Not many people outside of the film industry have heard of it, but the annual lakeside film festival in Locarno in Italian-speaking southern Switzerland is one of the world’s oldest such events, having been founded in 1946 out of post-war, forward-looking idealism. This year, Time Out visited the ten-day event for its first four days and experienced something of the global variety and sense of discovery – many of the films are by first and second-timers – for which the festival is well known.
'(500) Days of Summer'
'(500) Days of Summer'
The jewel in Locarno’s crown is the nightly series of open-air screenings held in the Piazza Grande where around 5000 punters gather each night for screenings which begin bang on half nine (‘This festival combines Italian culture with Swiss organisation,’ as one of the staff explained it.) The opening film ‘(500) Days of Summer’, which opens in London on September 4, was a fairly saccharine American anti-romantic comedy which stars Joseph Gordon Levitt and Zooey Deschanel and has the odd amusing moment – more interesting was the opening address delivered by the festival's president in a mix of five languages, Italian, German, French, English and Japanese (a nod to this year's packed retrospective of classic works of Japanese manga films).
'Unter Bauern'
The next day’s Piazza Grande event offered a more appropriate sense of occasion: 97-year-old Marga Spiegel appeared on stage before the premiere of ‘Unter Bauern’, a new German film based on her own 1965 memoir: as German Jews, Spiegel, her husband Manne and her daughter were given shelter by a German farming family, the Aschoffs for much of World War Two.

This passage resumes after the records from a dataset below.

Ta 4.209 8.203 10.474
Ta -3.735 8.926 10.46
N 5.034 4.828 11.832
N -2.899 5.535 11.834
N 9.237 0.465 11.908
N 1.288 1.196 11.873
N 4.203 1.928 11.864
N 7.131 2.625 11.857
N -0.815 3.352 11.87
N 2.103 4.104 11.861
N 0.027 6.265 11.88
N 2.942 7.003 11.88
N 5.889 7.721 11.854
N -2.052 8.447 11.861
N 0.861 9.167 11.909
Ir 2.424 2.054 18.637
Ir 5.159 2.053 18.585
Ir 7.869 2.094 18.605
Ir 1.049 4.442 18.623
Ir 3.785 4.392 18.592
Ir 6.497 4.429 18.581
Ir -1.668 4.475 18.61
Ir 2.402 6.745 18.591
Ir -3.05 6.805 18.591
Ir -0.336 6.806 18.605
Ir 5.101 6.754 18.591
Ir -4.438 9.128 18.623
Ir -1.693 9.15 18.572
Ir 1.055 9.143 18.603
Ir 3.759 9.12 18.612
Ir -0.321 2.086 18.655
Ir 1.051 1.291 20.845
Ir 3.772 1.277 20.81
Ir 6.482 1.28 20.814
Ir 9.196 1.286 20.831
Ir 2.415 3.635 20.812
Ir 5.132 3.635 20.814
Ir 7.843 3.644 20.814
Ir -0.31 3.66 20.834
Ir -1.677 6.008 20.829
Ir 1.05 5.996 20.83
Ir 3.761 5.987 20.813
Ir 6.48 5.995 20.813
Ir 2.399 8.347 20.81
Ir 5.107 8.344 20.826
Ir -3.03 8.35 20.826
Ir -0.313 8.354 20.833
Ir 5.134 0.496 23.044
Ir 7.845 0.495 23.044
Ir 3.771 2.86 23.042
Ir 6.485 2.859 23.043
Ir 2.396 5.217 23.045
Ir 5.125 5.204 23.04
Ir 7.845 5.216 23.044
Ir 3.765 7.559 23.035
Ir 6.488 7.56 23.05
Ir 2.417 0.512 23.056
Ir 10.562 0.496 23.068
Ir 1.057 2.86 23.061
Ir 9.2 2.856 23.054
Ir -0.311 5.208 23.06
Ir -1.678 7.578 23.063
Ir 1.043 7.567 23.068
Ir -0.296 2.074 25.233
Ir 7.821 2.062 25.238
Ir -1.657 4.435 25.235
Ir -3.013 6.792 25.241
Ir 5.108 6.762 25.236
Ir -4.377 9.147 25.233
Ir 3.762 9.128 25.225
Ir 2.427 2.082 25.253
Ir 5.127 2.075 25.272
Ir 3.77 4.426 25.27
Ir 6.454 4.408 25.276
Ir 1.043 4.472 25.286
Ir -0.311 6.784 25.293
Ir 2.353 6.777 25.285
Ir -1.633 9.114 25.291
Ir 1.016 9.092 25.295
Ir 1.079 1.307 27.417
Ir 3.804 1.293 27.379
Ir 6.447 1.279 27.384
Ir 9.211 1.299 27.416
Ir -0.343 3.608 27.392
Ir 7.86 3.606 27.386
Ir 2.43 3.674 27.376
Ir -1.801 5.922 27.381
Ir 3.741 5.961 27.381
Ir 6.462 6.027 27.386
Ir -3.078 8.339 27.395
Ir 5.137 8.348 27.414
Ir 2.522 8.415 27.384

A slab (CIr93N52Ta39), relaxed in r2SCAN with the first 42 atoms held:
185
Lattice="10.8748 0 0 -5.4374 9.4178 0 0 0 33.91" pbc="T T F"
Ta 2.518 2.429 13.333
Ta 5.437 3.144 13.303
Ta 8.373 3.817 13.319
Ta 0.431 4.548 13.342
Ta 3.359 5.335 13.327
Ta 6.307 6.026 13.291
Ta -1.634 6.714 13.327
Ta -3.7 8.926 13.334
Ta 4.614 0.254 13.359
Ta 7.546 0.942 13.377
Ta -0.363 1.655 13.379
Ta 1.271 7.481 13.382
Ta 4.24 8.224 13.37
N 5.052 4.891 14.431
N -2.933 5.482 14.431
N 1.413 1.151 14.546
N 4.171 2.059 14.496
N 7.041 2.669 14.458
N -0.926 3.288 14.507
N 2.119 4.188 14.505
N -0.013 6.172 14.508
N 3.01 7.044 14.493
N 6.004 7.678 14.458
N -2.02 8.349 14.47
N 9.274 0.473 14.604
N 0.789 9.212 14.569
Ir 5.238 0.463 16.293
Ir -0.283 5.341 16.341
Ir 3.671 7.456 16.347
Ir 2.227 0.54 16.417
Ir 7.886 0.484 16.431
Ir 10.448 0.524 16.398
Ir 3.841 2.701 16.404
Ir 6.597 2.845 16.402
Ir -1.568 2.986 16.433
Ir 2.414 5.045 16.368
Ir 5.122 5.132 16.416
Ir -3.023 5.276 16.419
Ir 6.372 7.576 16.43
Ir -1.763 7.695 16.357
Ir 1.035 7.58 16.478
Ir 1.052 2.857 16.555
N 9.226 0.483 6.528
N 1.279 1.205 6.517
N 4.205 1.928 6.51
N 7.135 2.653 6.512
N -0.811 3.379 6.517
N 2.118 4.103 6.511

Dutch director Ludi Boeken chronicles that period in Spiegel's life, from her family’s flight from the Nazis to the end of the war and liberation by the Americans. Although solid and mostly compelling, the film was unexceptional and even crass in parts – but it was rewarding to see Spiegel standing on the Locarno stage alongside 82-year-old Annoi Aschoff, one of the surviving members of her wartime host family.
‘L’Insurgée’ (‘Restless’)
The better films unfold in the festival’s International Competition and Filmmakers of the Present sections. One of the highlights of the opening few days was a French film, ‘L’Insurgée’ (‘Restless’), which stars 83-year-old Michel Piccoli (‘Belle de Jour’, Le Mépris’) as Maurice, an elderly composer who lives alone with his 18-year-old granddaughter Claire (Pauline Etienne) in a big, shabby house on the northern French coast. Both are difficult in their own way and communication between the pair is almost non-existent, although we watch as Maurice lays some World War Two ghosts to rest and Claire finds some comfort in a new relationship and some validation in swimming competitively. It’s the first feature by director and co-writer Laurent Perreau who realises a sensitive study of two characters on the cusp of great change in their lives: she’s about to pass into adulthood and he’s about to pass on to the other side.